Posts

Farmers Save the Bees in India“Save the bees” has become a trendy cause, although one that holds much greater weight than most people seem to realize. The reality is that the virtually global decline in bee populations has a hefty price tag: in India alone, the nation’s decline in bee population costs agricultural production an estimated $726 million per year. In a nation where 75 percent of the population are smallholder farmers, people whose very lives are resting on their crop yields, an annual loss of that amount means the difference between life and death.

Further, a whopping 34.4 percent of the nation’s cultivated hectares of land depend on bees for pollination. This dependency is especially significant for certain plant species in particular, some of whom see productivity decline 80 percent in the absence of pollinators. For an agricultural system that cycles 99 percent of its fruit harvest back into domestic consumption, such a massive decline in productivity does not just mean economic degradation; it means a rise in food insecurity as well.

Seeing as the farmers depend on the crops, and the crops depend on the bees, the decline in bees is quite explicitly linked to the capacity of farmers to survive, and possibly thrive.
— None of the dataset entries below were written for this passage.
When an O atom (bonded to 1 O at 1.46 Å and 2 Hf at 2.17 to 2.18 Å; 0.0 Å from the defect's centre; 1.8 Å into the amorphous HfO2 from the interface) at an O dangling bond (backed by two Hf) (charge +1; 1.8 Å into the amorphous HfO2 from the interface) in a stack of monolayer MoS2 capped with amorphous HfO2 is calculated with HSE06 ΔSCF on HSE06+D3(BJ) geometries (remark: atoms' shifts narrowly missed their lab check; one small model of the interface), the core-level O 1s binding-energy shift (relative to the same atom without the defect) is 1.28 eV.

When Zr substituting for Hf at the 180° domain wall on (010) in ferroelectric orthorhombic (Pca2_1) Hf0.5Zr0.5O2 (tetragonal pattern preserved, polar layers aligned, layered cation ordering alternating along c, charge state 0, defect at (0, 0, 0) in the nonpolar parent cell, one defect per 53 Å² of wall area, wall motion with O remaining inside its cation tetrahedron) is calculated with r²SCAN on r²SCAN+rVV10 geometries (remark: not checked against measurements), the barrier for the wall to step through the defect (easier direction) is 0.110 eV, the barrier for the wall to step through the defect (harder direction) is 0.139 eV, the highest overall climb for the wall to pass the defect (easier direction) is 0.180 eV, the highest overall climb for the wall to pass the defect (harder direction) is 0.184 eV and the barrier for the same area of wall without the defect is 0.158 eV.

We ran r²SCAN+rVV10 on the 7-cation-layer unsupported (100) slab of anatase TiO2 (space group I41/amd) (clean slab) (remark: not checked against measurements) and found that its surface energy (mean of both faces) is 1.00 J/m² and its magnitude of the difference between its faces' vacuum levels is 0.00 eV.

When the transition state of the gas-phase silylation Ru(MeCp)2 + SiH4 → Ru(MeCp)(SiH3) + MeCpH (singlet path, step 1 of 2; MeCpH: 1-methylcyclopentadiene) is calculated with ωB97X-D3(BJ), the magnitude of the imaginary frequency is 212 cm-1, the Ru-H distance (additional bond between the two reactants) is 1.97 Å, the Ru-H Mayer bond order (additional bond between the two reactants) is 0.19 and the total Hirshfeld charge on the first reactant's atoms is 0.09 e.

We ran r²SCAN+rVV10 with PBEsol's Born charges and ε∞ on TiO2 (rutile) ((110) film strained 50% of the way to the lattice of RhO2, space group Ima2, the ideal rutile cell's axes a ≤ b, single domain at 0 K and fixed strain) (remark: this method missed its lab check; functionals disagree on how polar it is; undoped rutile TiO2 comes out much too soft) and found that its permittivity between fields of ±1 MV/cm (normal to the film) is 273, its polarization induced by 1 MV/cm (normal to the film) is 24.05 μC/cm² and its energy density stored at 1 MV/cm (normal to the film) is 8.29 J/cm³.

We ran ωB97M-V//ωB97X-D3(BJ) on the gas-phase dissociative electron attachment e⁻ + SeH(NMe2) → Se(NMe2)⁻ + H (remark: not checked against measurements) and found that its thermochemical threshold energy at 0 K is 1.31 eV.

We ran harmonic transition-state theory on optB88-vdW//rev-vdW-DF2 on the surface reaction CH3C(CH2)OH_ads → CH3C(CH)OH_ads + H_ads on single-crystal Mo(110) (remark: the same calculation in rev-vdW-DF2 missed its lab check on barriers) and found that its log10 of the forward rate constant in s⁻¹ (200 °C) is 10.0, its log10 of the forward rate constant in s⁻¹ (300 °C) is 10.6, its log10 of the forward rate constant in s⁻¹ (400 °C) is 11.1, its log10 of the backward rate constant in s⁻¹ (300 °C, per site at unit coverages) is 4.7 and its log10 of the reaction probability per collision from the gas (300 °C) is 0.0.

When the band of the antisymmetric stretch of H bonded to B and Ge (mixed with the symmetric stretch of H bonded to B and Ge; one mode per cell) at the reacting site after the step B2H6(g) → BH3* + BH3(g) (at the two atoms of one dimer (bare Ge and bare Ge)) on otherwise H-covered Si(001)-2×1, with its top layer of Ge (2.4 nm² per periodic cell) is calculated with rev-vdW-DF2 (remark: the product may have lower forms), the harmonic wavenumber is 1389 cm-1.

When the reaction S-H* + HfCl4 → S-HfCl3* + HCl (first ligand exchange) on zinc-blende ZnS(110), with one H2S for each top Zn, a third of them split into SH and H (in-plane supercell area 1.22 nm²) is calculated with transition-state theory on rev-vdW-DF2//r²SCAN+rVV10 (remark: r2SCAN+rVV10 missed its lab check on barriers; the products lie above the transition state), the log10 of the rate constant of crossing the barrier in s⁻¹ (from the adsorbed state, 300 °C) is 6.9 and the log10 of the rate constant of crossing the barrier in s⁻¹ (from the adsorbed state, 400 °C) is 7.8.

We ran rev-vdW-DF2 on r²SCAN+rVV10 geometries on the reaction Si-N + H2 → Si-H + H-N of one molecule with one Si-N bond in SiOCN (amorphous, 11 at% H, model formula Si40O40N18C10H14) (at one 1.74 Å bond picked for a low transition state, with the attacked Si bonded to 1 O, 1 N and 2 C, and the leaving N to 1 H and 2 Si at angles of 113° and 121° to the bond) (remark: not checked against measurements; the glass is a bond-switching model) and found that its energy of the molecule beside the bond before it reacts (relative to the free gas and the empty glass) is -0.14 eV.

When an O atom (bonded to 3 Ga and 1 Zn at 1.86 to 2.24 Å) in amorphous phase of In-Ga-Zn-O with 1:4:1 cation stoichiometry (defect-free quenched configuration #2) is calculated with LAK on r²SCAN geometries (remark: such values missed their lab check; a learned potential made the glass), the quadrupole coupling C_Q of ¹⁷O is 1.25 MHz.

When an O atom (bonded to 2 In and 1 Ga; 2.02 Å from the defect) at an O vacancy (charge +2; the missing O was bonded to 1 In, 1 Ga and 1 Zn; nearest metals In at 2.2 Å, Zn at 2.2 Å, Ga at 2.8 Å, Zn at 3.1 Å and In at 3.5 Å) in amorphous InGaZnO4 with a low mass density of 5.24 g cm⁻³ is calculated with HSE06 on r²SCAN geometries (remark: such values missed their lab check; a learned potential made the glass; includes a lasting rearrangement of the glass), the quadrupole coupling C_Q of ¹⁷O is 6.14 MHz.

In essence, then, bees in India are a crucial component to lifting individuals out of the cycle of poverty. Save the bees, save farmers, save lives.

Such is the mantra of Under the Mango Tree, a social enterprise that trains Indian farmers to become beekeepers and purchases the farmers’ organic honey through fair-trade farm cooperatives. By cultivating bees on their property, farmers have the capacity to increase their crop productions anywhere from 50 to 100 percent (depending on the plant and bee species). This increase in yield, plus the extra revenue from fair-trade honey sales, has the capacity to increase farmer incomes by more than 50 percent, a figure that can and does change lives. The strategy also, of course, augments India’s bee population by providing hives places to flourish, all of which aids agricultural production on the whole.

The successful implementation of this program is working to truly save the bees in India. Yet, it is important to note that the bee population needs help beyond the Indian borders. If the world wants to maintain its traditional agricultural systems and sectors, it needs to support its smallest workers.